PDA

View Full Version here: : IC 4406 in Narrowband


codemonkey
21-07-2016, 07:34 AM
aka the retina nebula. Only managed (all 150s) 9x ha, and 5x of OIII and SII due to clouds coming in the past two nights, but I'm probably going to move on to something else now that the moon's rising a little later so I thought I'd share anyway.

It's fairly bright (one source says 10.2) and about 1.8' in length.

Of course last night I was getting the best guiding I've seen, and only managed to capture the measly 5x OIII and SII before the clouds blew in.

Colour blend was fairly arbitrary:

R = SII * 0.8 + HA * 0.2
G = OIII * 0.5 + SII * 0.5
B = HA * 0.8 + OIII * 0.2

Flugel88
21-07-2016, 12:47 PM
a nice effort Lee for such a minis-quell target.
Seems to be a bit noisy maybe some more data could clean it up when the blaring bright moon buggers off.

Atmos
21-07-2016, 03:41 PM
For less than an hour of total integration it's turned out really well! Nicely done Lee.
Out of curiosity, what guiding RMS are you getting?

codemonkey
21-07-2016, 03:59 PM
Cheers mate. Definitely a bit noisy... probably won't bother doing any more with it though :)



Cheers Colin. I saw a total RMS of 0.35" for a while. Looks like for the ~45mins it was operational it ended up being 0.62" overall, but that's with thin cloud affecting it as well.

Best part is that this was facing west, and previously I was getting bad tracking when pointing west. I basically stopped trying to image past the meridian.

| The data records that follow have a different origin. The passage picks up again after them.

| Sr2 | 0.006 -0.004 0.036 | -0.004 -0.006 0.009 | 0.035 0.013 -0.001 | 0.006 0.050 0.018 | 0.008 0.003 0.034 |
| Sr3 | -0.032 0.003 -0.022 | -0.058 0.005 -0.022 | 0.002 -0.010 -0.028 | 0.002 0.004 0.005 | -0.007 0.001 0.024 |
| Sr4 | 0.003 -0.018 -0.022 | -0.012 0.000 0.027 | 0.003 0.014 0.001 | -0.003 0.035 0.010 | -0.001 0.030 -0.006 |
| Cd1 | 0.010 -0.002 -0.037 | -0.055 0.000 -0.003 | 0.023 0.021 0.017 | 0.001 -0.019 -0.015 | 0.004 0.005 -0.027 |
| Cd2 | 0.037 -0.013 0.024 | 0.020 0.002 -0.025 | 0.013 0.001 -0.029 | -0.005 -0.008 -0.021 | 0.002 -0.016 -0.005 |
| Cd3 | 0.002 0.006 -0.007 | 0.053 -0.005 0.034 | 0.007 -0.031 -0.043 | 0.002 0.004 0.011 | 0.002 0.000 -0.029 |
| Cd4 | -0.034 -0.002 0.008 | -0.035 0.007 0.027 | 0.015 -0.014 0.034 | -0.002 -0.015 -0.013 | -0.006 0.001 0.018 |

The lowest mode of ordering F4-294 (P1), at 8 cm⁻¹ (A). Its kinetic energy and motion: Rb 61%, Cl 37%. The arrows give the atoms' displacements, much enlarged and seen along two edges of the cell. Those under 15% of the largest are left out.

The highest mode of ordering F4-294 (P1), at 294 cm⁻¹ (A). Its kinetic energy and motion: Cl 55%, Ca 45%. The arrows give the atoms' displacements, much enlarged and seen along two edges of the cell. Those under 15% of the largest are left out.

#### Convergence and error bars

To test the settings, a mode was frozen in, by 0.03 Å for the atom that moves most, in both senses. The table has its normal coordinate Q in Å √amu, and the returned forces projected on it, in eV/(Å √amu). The frequency is 521.47 times the root of (F₋ − F₊)/2Q.

| Mode | k-mesh | Cutoff (eV) | Q | F₊ | F₋ | cm⁻¹ |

Based off that short sample last night, I think the trick is to use longer exposures (3s) and very high aggression (110 - 120) with 0 hysteresis.

strongmanmike
21-07-2016, 04:31 PM
An excellent planetary image Lee :thumbsup:

I have considered imaging several hundred planetary nebulae and making an artwork out of them...you know, one of those pictures made of lots of little pictures when closely examined :)....or maybe not, probably need 1000's unless duplicates were ok :question:

Mike

gregbradley
21-07-2016, 06:44 PM
Very nice Lee. Its really quite bright and you got excellent colour there.

Greg.

atalas
22-07-2016, 02:25 AM
I remember having a go at this one years ago with a C11 Lee...tiny bugger needed more focal length and aperture....your a brave man:thumbsup:

Paul Haese
22-07-2016, 09:10 AM
It's an odd looking object and I like your colouring.

RickS
22-07-2016, 09:39 AM
Looks great, Lee. Normally an object for long FL scopes you've nailed it with small pixels instead.

Cheers,
Rick.

codemonkey
23-07-2016, 08:12 AM
Thanks Mike! That sounds like a cool project. Biggest difficulty (for me) would be getting the background the same on all of them hah. I was just looking at my AB gallery and noticed that the background level is wildly variable in my images.



Thanks Greg!



Cheers Louie! I wouldn't say brave, I'd say "imaging starved". Been out of the game for a little while waiting on adapters and with the phase/position of the moon I couldn't find anything more achievable that I wanted to photograph so I figured I'd give it a shot.



Thanks Paul



Thanks Rick :-) As you've no doubt already figured, the image posted was a crop at 100% res. At ~0.9"/px it's pretty damned tiny... I wonder if planetary imaging techniques would work for this, or if it'd be too dim... not something I've ever done. No doubt work better in broadband.